[Directions for this task] Using the records that appear below, write out exactly the lines from the one with "Pt -3.927 9.042 0.749" through the one with "In a sheet of", keeping both end lines.

[Source material]
════════════════

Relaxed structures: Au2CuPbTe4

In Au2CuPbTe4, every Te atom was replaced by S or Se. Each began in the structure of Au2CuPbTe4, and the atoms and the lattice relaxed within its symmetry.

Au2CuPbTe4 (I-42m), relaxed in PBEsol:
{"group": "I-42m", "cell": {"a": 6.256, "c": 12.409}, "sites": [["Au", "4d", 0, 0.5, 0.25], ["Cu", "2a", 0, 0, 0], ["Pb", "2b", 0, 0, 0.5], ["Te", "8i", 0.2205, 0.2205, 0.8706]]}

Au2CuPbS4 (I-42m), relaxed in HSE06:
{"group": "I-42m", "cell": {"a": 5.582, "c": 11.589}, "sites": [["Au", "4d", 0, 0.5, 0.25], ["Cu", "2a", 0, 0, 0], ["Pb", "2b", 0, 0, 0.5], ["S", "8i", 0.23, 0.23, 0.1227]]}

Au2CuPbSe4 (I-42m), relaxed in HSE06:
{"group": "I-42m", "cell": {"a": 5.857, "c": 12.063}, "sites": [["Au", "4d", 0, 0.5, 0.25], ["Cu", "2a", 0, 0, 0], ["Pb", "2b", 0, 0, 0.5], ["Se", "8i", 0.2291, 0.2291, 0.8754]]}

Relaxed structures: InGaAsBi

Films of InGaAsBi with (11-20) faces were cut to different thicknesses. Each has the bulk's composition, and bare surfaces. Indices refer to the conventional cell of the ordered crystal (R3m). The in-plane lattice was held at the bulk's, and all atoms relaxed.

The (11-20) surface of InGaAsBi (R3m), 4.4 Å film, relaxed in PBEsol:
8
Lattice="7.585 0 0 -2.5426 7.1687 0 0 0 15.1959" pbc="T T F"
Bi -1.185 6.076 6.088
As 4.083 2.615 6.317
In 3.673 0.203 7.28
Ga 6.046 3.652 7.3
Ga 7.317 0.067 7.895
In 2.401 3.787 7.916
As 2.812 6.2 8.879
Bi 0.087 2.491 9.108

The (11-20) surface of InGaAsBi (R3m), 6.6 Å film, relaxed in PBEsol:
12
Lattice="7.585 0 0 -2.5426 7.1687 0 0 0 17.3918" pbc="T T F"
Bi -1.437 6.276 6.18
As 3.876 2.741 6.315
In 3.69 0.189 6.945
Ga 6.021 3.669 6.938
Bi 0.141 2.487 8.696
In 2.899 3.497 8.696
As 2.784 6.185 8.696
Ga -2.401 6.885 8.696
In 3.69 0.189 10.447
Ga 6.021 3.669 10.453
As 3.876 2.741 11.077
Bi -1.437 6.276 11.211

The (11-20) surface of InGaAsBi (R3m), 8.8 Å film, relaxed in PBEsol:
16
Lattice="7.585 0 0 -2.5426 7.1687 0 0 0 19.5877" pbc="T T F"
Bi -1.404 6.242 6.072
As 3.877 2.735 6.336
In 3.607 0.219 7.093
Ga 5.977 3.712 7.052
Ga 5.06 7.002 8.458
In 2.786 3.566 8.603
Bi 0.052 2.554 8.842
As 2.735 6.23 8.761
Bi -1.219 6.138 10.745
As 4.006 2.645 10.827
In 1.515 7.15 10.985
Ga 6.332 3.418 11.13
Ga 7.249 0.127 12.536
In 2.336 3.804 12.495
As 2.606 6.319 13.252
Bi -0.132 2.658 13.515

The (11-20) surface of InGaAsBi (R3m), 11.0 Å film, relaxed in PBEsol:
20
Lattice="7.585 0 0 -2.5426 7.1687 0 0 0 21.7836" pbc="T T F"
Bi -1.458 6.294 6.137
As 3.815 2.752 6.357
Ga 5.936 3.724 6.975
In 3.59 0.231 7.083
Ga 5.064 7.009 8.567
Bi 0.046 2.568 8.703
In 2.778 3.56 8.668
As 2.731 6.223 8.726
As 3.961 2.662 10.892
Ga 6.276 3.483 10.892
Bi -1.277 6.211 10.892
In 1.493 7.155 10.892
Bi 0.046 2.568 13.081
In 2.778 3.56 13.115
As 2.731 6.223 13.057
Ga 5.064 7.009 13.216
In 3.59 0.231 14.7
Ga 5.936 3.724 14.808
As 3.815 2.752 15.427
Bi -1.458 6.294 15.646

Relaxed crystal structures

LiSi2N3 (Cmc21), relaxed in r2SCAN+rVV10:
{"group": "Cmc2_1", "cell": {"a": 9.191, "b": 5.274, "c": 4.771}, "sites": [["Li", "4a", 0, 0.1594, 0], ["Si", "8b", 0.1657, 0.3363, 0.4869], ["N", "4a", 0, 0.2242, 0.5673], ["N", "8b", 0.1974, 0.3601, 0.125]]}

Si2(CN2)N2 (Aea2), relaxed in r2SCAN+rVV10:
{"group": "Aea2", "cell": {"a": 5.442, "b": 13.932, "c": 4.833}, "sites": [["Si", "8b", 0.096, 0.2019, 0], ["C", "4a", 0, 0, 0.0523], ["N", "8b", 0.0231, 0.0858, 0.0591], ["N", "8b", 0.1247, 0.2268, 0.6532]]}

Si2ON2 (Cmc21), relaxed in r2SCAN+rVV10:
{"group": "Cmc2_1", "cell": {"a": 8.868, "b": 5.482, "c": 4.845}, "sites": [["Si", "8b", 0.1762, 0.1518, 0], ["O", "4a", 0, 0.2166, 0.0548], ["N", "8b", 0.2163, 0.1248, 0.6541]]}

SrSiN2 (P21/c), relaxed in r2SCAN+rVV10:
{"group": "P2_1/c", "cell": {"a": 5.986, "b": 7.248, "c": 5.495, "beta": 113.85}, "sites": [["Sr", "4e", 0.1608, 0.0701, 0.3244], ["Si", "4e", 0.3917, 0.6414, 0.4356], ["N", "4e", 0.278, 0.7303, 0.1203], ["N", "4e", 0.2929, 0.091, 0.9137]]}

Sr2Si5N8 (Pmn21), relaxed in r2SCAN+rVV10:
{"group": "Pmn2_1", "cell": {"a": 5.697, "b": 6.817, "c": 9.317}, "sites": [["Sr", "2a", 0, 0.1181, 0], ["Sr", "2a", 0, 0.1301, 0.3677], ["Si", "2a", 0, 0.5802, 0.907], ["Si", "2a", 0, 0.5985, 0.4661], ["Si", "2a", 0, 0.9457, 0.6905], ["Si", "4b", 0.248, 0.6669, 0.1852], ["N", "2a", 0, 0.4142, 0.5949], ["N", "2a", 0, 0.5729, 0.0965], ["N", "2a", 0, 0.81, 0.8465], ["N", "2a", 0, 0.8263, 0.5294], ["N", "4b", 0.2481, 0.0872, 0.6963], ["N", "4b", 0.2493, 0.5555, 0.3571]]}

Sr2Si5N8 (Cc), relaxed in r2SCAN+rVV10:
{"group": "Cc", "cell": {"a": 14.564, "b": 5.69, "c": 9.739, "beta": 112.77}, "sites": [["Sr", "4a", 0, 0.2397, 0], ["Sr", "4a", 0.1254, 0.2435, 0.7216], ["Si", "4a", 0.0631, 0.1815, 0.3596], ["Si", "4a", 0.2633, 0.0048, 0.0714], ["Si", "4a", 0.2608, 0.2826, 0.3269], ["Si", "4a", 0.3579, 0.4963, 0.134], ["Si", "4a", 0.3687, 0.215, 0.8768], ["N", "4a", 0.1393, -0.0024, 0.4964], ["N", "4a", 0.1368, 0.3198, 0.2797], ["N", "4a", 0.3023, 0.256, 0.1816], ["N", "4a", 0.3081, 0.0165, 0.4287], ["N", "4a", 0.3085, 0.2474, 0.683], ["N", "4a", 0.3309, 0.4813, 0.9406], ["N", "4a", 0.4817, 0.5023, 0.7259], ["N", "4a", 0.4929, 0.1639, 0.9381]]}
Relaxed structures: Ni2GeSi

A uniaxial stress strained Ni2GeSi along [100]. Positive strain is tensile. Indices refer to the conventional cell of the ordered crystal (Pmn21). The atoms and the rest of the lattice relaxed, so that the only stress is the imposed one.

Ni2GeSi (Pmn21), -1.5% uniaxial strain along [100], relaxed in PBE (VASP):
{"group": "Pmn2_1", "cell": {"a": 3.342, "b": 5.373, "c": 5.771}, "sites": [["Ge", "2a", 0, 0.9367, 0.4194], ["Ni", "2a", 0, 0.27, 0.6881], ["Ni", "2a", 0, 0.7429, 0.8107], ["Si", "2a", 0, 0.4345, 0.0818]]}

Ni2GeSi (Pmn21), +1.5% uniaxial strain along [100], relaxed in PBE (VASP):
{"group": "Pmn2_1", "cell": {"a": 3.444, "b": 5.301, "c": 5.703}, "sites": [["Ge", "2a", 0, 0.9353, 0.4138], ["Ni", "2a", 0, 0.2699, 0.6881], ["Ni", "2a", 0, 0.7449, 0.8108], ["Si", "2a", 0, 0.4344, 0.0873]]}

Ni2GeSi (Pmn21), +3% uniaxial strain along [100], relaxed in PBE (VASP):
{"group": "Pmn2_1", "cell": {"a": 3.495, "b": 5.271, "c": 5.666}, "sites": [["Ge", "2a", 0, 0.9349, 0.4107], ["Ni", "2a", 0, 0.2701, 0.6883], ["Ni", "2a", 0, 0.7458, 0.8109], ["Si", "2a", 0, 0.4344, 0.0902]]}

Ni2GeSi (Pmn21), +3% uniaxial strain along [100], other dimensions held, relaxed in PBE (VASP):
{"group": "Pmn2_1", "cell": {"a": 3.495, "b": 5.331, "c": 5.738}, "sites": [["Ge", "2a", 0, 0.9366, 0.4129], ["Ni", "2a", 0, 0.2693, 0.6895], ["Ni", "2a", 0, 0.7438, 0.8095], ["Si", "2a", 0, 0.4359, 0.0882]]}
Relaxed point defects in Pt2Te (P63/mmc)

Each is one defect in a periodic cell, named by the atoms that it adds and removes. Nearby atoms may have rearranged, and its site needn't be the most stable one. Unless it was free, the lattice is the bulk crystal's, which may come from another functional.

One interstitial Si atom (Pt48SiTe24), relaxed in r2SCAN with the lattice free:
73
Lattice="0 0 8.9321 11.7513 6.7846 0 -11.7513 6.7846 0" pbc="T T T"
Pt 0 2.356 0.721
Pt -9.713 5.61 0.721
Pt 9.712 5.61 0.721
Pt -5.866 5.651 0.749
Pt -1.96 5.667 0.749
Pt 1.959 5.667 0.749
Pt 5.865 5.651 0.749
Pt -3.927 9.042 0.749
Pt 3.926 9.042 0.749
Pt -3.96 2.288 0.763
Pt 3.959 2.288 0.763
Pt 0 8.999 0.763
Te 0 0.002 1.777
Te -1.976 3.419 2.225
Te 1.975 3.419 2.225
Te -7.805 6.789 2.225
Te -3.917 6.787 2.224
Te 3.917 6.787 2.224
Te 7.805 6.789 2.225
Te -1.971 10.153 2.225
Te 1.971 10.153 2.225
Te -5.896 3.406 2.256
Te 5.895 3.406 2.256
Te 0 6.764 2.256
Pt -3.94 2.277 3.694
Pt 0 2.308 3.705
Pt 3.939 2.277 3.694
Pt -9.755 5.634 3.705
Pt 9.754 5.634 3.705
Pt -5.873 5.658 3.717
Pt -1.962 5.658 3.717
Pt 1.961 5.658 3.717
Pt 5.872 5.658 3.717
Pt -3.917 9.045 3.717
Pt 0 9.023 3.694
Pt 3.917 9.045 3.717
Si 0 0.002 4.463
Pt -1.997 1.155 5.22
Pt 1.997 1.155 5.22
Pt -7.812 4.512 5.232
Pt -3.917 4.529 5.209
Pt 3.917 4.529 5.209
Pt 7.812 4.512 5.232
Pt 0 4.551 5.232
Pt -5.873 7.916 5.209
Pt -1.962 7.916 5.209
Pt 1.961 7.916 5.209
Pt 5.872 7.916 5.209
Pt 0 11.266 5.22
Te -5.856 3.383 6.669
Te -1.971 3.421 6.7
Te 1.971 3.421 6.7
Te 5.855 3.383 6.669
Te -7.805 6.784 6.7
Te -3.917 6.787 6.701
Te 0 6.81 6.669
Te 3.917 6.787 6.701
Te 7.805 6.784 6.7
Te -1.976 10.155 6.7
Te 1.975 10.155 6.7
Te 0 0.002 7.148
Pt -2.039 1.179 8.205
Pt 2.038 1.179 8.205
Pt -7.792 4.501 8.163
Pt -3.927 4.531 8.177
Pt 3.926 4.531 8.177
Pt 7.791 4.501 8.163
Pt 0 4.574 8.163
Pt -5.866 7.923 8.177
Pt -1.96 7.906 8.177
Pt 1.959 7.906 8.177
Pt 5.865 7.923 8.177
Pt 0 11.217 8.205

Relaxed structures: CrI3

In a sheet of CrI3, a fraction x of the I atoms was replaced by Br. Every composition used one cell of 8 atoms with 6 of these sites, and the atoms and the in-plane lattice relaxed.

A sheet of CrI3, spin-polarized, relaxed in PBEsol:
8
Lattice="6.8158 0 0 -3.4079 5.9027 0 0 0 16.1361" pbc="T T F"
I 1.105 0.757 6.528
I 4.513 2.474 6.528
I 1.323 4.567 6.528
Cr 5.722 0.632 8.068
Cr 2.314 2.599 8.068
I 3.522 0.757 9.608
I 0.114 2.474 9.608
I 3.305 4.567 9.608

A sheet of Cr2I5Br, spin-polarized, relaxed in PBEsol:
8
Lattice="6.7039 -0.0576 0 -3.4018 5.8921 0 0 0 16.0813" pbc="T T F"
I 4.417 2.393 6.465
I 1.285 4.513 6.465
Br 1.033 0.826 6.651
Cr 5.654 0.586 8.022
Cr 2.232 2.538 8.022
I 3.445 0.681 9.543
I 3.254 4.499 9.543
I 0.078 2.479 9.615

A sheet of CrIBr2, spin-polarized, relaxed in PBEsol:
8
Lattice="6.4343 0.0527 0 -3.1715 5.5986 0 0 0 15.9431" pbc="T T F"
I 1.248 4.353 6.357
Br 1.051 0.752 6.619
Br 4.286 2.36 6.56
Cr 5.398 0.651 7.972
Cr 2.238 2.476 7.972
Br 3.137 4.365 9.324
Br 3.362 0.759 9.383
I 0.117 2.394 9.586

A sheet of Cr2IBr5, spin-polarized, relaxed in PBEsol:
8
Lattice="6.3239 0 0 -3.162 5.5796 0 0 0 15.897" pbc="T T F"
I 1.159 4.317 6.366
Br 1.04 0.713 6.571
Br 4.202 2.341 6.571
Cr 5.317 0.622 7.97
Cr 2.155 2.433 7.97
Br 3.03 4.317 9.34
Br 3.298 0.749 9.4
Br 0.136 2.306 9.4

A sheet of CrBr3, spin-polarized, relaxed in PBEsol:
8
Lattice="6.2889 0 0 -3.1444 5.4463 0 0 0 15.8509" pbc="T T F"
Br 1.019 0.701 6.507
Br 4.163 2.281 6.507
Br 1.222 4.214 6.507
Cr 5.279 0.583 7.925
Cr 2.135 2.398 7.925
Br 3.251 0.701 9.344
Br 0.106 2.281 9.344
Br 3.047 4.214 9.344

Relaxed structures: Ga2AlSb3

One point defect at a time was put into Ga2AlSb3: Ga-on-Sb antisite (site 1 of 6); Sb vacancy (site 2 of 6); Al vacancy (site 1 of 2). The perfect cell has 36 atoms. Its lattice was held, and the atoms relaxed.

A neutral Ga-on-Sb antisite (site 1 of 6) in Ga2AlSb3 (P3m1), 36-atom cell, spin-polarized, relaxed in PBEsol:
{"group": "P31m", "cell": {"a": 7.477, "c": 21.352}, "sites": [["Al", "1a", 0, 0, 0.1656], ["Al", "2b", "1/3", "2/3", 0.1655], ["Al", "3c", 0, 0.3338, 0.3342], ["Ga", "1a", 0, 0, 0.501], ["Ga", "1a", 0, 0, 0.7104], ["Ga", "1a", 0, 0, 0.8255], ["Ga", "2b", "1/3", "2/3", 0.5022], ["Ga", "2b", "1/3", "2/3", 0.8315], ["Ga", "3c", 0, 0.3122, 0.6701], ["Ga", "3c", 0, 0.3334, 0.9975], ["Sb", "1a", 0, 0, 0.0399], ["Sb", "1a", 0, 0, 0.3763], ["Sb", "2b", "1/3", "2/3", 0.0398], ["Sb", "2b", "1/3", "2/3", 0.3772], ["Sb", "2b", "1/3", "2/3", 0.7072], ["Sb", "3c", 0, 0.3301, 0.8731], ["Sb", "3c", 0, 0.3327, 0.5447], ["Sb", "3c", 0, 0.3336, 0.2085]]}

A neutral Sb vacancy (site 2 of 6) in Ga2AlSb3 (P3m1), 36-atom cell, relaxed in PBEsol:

════════════════

[Output for this task]
Pt -3.927 9.042 0.749
Pt 3.926 9.042 0.749
Pt -3.96 2.288 0.763
Pt 3.959 2.288 0.763
Pt 0 8.999 0.763
Te 0 0.002 1.777
Te -1.976 3.419 2.225
Te 1.975 3.419 2.225
Te -7.805 6.789 2.225
Te -3.917 6.787 2.224
Te 3.917 6.787 2.224
Te 7.805 6.789 2.225
Te -1.971 10.153 2.225
Te 1.971 10.153 2.225
Te -5.896 3.406 2.256
Te 5.895 3.406 2.256
Te 0 6.764 2.256
Pt -3.94 2.277 3.694
Pt 0 2.308 3.705
Pt 3.939 2.277 3.694
Pt -9.755 5.634 3.705
Pt 9.754 5.634 3.705
Pt -5.873 5.658 3.717
Pt -1.962 5.658 3.717
Pt 1.961 5.658 3.717
Pt 5.872 5.658 3.717
Pt -3.917 9.045 3.717
Pt 0 9.023 3.694
Pt 3.917 9.045 3.717
Si 0 0.002 4.463
Pt -1.997 1.155 5.22
Pt 1.997 1.155 5.22
Pt -7.812 4.512 5.232
Pt -3.917 4.529 5.209
Pt 3.917 4.529 5.209
Pt 7.812 4.512 5.232
Pt 0 4.551 5.232
Pt -5.873 7.916 5.209
Pt -1.962 7.916 5.209
Pt 1.961 7.916 5.209
Pt 5.872 7.916 5.209
Pt 0 11.266 5.22
Te -5.856 3.383 6.669
Te -1.971 3.421 6.7
Te 1.971 3.421 6.7
Te 5.855 3.383 6.669
Te -7.805 6.784 6.7
Te -3.917 6.787 6.701
Te 0 6.81 6.669
Te 3.917 6.787 6.701
Te 7.805 6.784 6.7
Te -1.976 10.155 6.7
Te 1.975 10.155 6.7
Te 0 0.002 7.148
Pt -2.039 1.179 8.205
Pt 2.038 1.179 8.205
Pt -7.792 4.501 8.163
Pt -3.927 4.531 8.177
Pt 3.926 4.531 8.177
Pt 7.791 4.501 8.163
Pt 0 4.574 8.163
Pt -5.866 7.923 8.177
Pt -1.96 7.906 8.177
Pt 1.959 7.906 8.177
Pt 5.865 7.923 8.177
Pt 0 11.217 8.205

Relaxed structures: CrI3

In a sheet of CrI3, a fraction x of the I atoms was replaced by Br. Every composition used one cell of 8 atoms with 6 of these sites, and the atoms and the in-plane lattice relaxed.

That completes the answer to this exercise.